▸ Requirement: Each line in the records below, from the one that contains "the heat; by" to the one that contains "ratio of third-order", should be reproduced exactly, the first and last included.

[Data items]

Simulation summary

Compound	Space group	Case	Theory	Remark	Result	experiment
UVO5	Pbcm, #57	at 600 K	r2SCAN+U	-	a-axis lattice thermal conductivity 4.7 W/m-K; κ_lat (b axis) 1.9 W/m-K; κL along c 3.6 W/m-K	-
γ-Nb4N3	I4/mmm, #139	at 600 K	r²SCAN	metallic, and in good metals electrons carry most of the heat; by r2SCAN, their part is 20 W/(m K) at 300 K; the lattice part leaves out scattering by electrons, so may be too high	phononic part of the thermal conductivity 12 W/m-K; phonon thermal conductivity of the isotopically pure crystal 12 W/m-K; phonon thermal conductivity for a grain size of 100 nm 10 W/m-K; phononic thermal diffusivity 3.7 mm²/s; constant-volume heat capacity 3.26 MJ/(m³ K); heat-capacity-weighted phonon–phonon linewidth in per cent of frequency 0.87	-
Sc2SeS2	Immm, #71	at 300 K	r²SCAN	-	percentage ratio of third-order to harmonic forces under classical thermal sampling 18; four-phonon percentage of the total scattering rate of heat-carrying phonons 12; percentage contribution of tunneling to thermal conductivity 1	-
Cu2MgSiSe2S2	Fmm2, #42	free holes	HSE06 with spin–orbit coupling	-	peak relaxation-time-normalized power factor at 300 K 22 ×10¹⁰ W/(m K² s); peak relaxation-time-normalized power factor at 600 K 54 ×10¹⁰ W/(m K² s); peak relaxation-time-normalized power factor at 900 K 80 ×10¹⁰ W/(m K² s)	-
Si2TeSe3	Cm	-	r2SCAN with spin–orbit coupling	-	intrinsic carrier concentration at 900 K 1.2e+16 per cm³	-
rhombohedral alite (Ca3SiO5)	-	-	r²SCAN	-	electron Fröhlich coupling constant 2.32; polaron binding energy E_pol (electron) 156 meV; polaronic electron mass 0.77 m0; dimensionless Fröhlich hole–phonon coupling constant 7.19; mean energy of the longitudinal polar phonons 65 meV	-
P	Pm	-	r2SCAN+rVV10 and r2SCAN	-	electron Fröhlich coupling constant 0.040; polaron binding energy E_pol (electron) 1.4 meV; polaronic electron mass 0.68 m0; dimensionless Fröhlich hole–phonon coupling constant 0.036; polaron binding energy for holes 1.3 meV; hole effective mass including the polaron correction 0.67 m0	-
TiCuSn	P63mc	-	r²SCAN	-	rms thermal displacement of Ti atoms parallel to c at 298 K 0.080 Å; root mean square atomic displacement (Ti, ⊥ c, 298 K) 0.078 Å; rms thermal displacement of Cu atoms parallel to c at 298 K 0.132 Å; root mean square atomic displacement (Cu, ⊥ c, 298 K) 0.085 Å; rms thermal displacement of Sn atoms parallel to c at 298 K 0.091 Å; root mean square atomic displacement (Sn, ⊥ c, 298 K) 0.074 Å	-
D022 NbAl3	I4/mmm	at 300 K	r²SCAN	metallic, and in good metals electrons carry most of the heat; the lattice part leaves out scattering by electrons, so may be too high	a-axis lattice thermal conductivity 41 W/m-K; κ_lat (b axis) 41 W/m-K; κL along c 20 W/m-K	-
alpha-SnS	Pnma, #62	at 300 K	r2SCAN+rVV10	-	a-axis lattice thermal conductivity 1.4 W/m-K; κ_lat (b axis) 3.9 W/m-K; κL along c 2.4 W/m-K	thermal conductivity 1.23 W/(m K) (polycrystal, 295 K, less the electrons' part, laser flash), thermal conductivity 2.42 W/(m K) (single crystal, 300 K, light flash and DSC)
SrBi3Fe3TiO12	R3, #146	-	r2SCAN+U and HSE06	-	low-frequency dielectric constant 44	-
SrCoRhO6	P1, #1	-	r2SCAN+U and HSE06	-	maximum longitudinal piezoelectric stress coefficient 0.21 C/m²; maximum longitudinal piezoelectric strain constant 2.5 pC/N; highest shear-mode piezoelectric charge coefficient 9.0 pC/N; magnitude of the hydrostatic piezoelectric coefficient dh 1.4 pC/N; largest longitudinal piezoelectric voltage constant 13.7 mV m/N; maximum k_t² 0.1 %	-
Al2HfO5	Cmcm, #63	free holes	r2SCAN with spin–orbit coupling	-	absolute Seebeck coefficient S(T = 900 K) at doping level N = 1e+18 cm⁻³ 801 uV/K; absolute Seebeck coefficient S(T = 900 K) at doping level N = 1e+19 cm⁻³ 602 uV/K; absolute Seebeck coefficient S(T = 900 K) at doping level N = 1e+20 cm⁻³ 406 uV/K; absolute Seebeck coefficient S(T = 900 K) at doping level N = 1e+21 cm⁻³ 220 uV/K	-
ordered Mg0.25Zn0.75Te	I-42m, #121	-	r2SCAN and r2SCAN+rVV10	-	ordinary index of refraction no (E ⊥ c) 2.647; n (E ∥ c) 2.640	-
Mg2Si2As3P	C2, #5	-	HSE06 with spin–orbit coupling	-	σ/τ in the direction of maximum conductivity at zero doping and T = 900 K 5.5e-05 ×10¹⁸ per Ω m s; undoped electrical conductivity normalised by relaxation time τ (second principal axis, 900 K) 5.4e-05 ×10¹⁸ per Ω m s; electrical conductivity divided by relaxation time (undoped, third-best conducting axis, 900 K) 5.4e-05 ×10¹⁸ per Ω m s	-
Ag2PdF6	P42/mnm	-	r2SCAN with spin–orbit coupling	The undoped crystal's own electrons and holes change the coefficient by 10 μV/K or more up to 10¹⁸ per cm³ at 600 K and up to 10²⁰ at 900 K, and the second set's often at heavier doping and lower temperature too. Those values, of which some even have their sign reversed, hang on the gap, and on giving electrons and holes the same relaxation time. r2SCAN usually makes a gap too narrow. HSE06 gives these bands a gap of 1.92 eV; The holes are so heavy that they may hop rather than move in bands, which the calculation assumes	intrinsic thermopower at 600 K -651 uV/K; intrinsic thermopower at 900 K -449 uV/K	-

▸ Reply:
γ-Nb4N3	I4/mmm, #139	at 600 K	r²SCAN	metallic, and in good metals electrons carry most of the heat; by r2SCAN, their part is 20 W/(m K) at 300 K; the lattice part leaves out scattering by electrons, so may be too high	phononic part of the thermal conductivity 12 W/m-K; phonon thermal conductivity of the isotopically pure crystal 12 W/m-K; phonon thermal conductivity for a grain size of 100 nm 10 W/m-K; phononic thermal diffusivity 3.7 mm²/s; constant-volume heat capacity 3.26 MJ/(m³ K); heat-capacity-weighted phonon–phonon linewidth in per cent of frequency 0.87	-
Sc2SeS2	Immm, #71	at 300 K	r²SCAN	-	percentage ratio of third-order to harmonic forces under classical thermal sampling 18; four-phonon percentage of the total scattering rate of heat-carrying phonons 12; percentage contribution of tunneling to thermal conductivity 1	-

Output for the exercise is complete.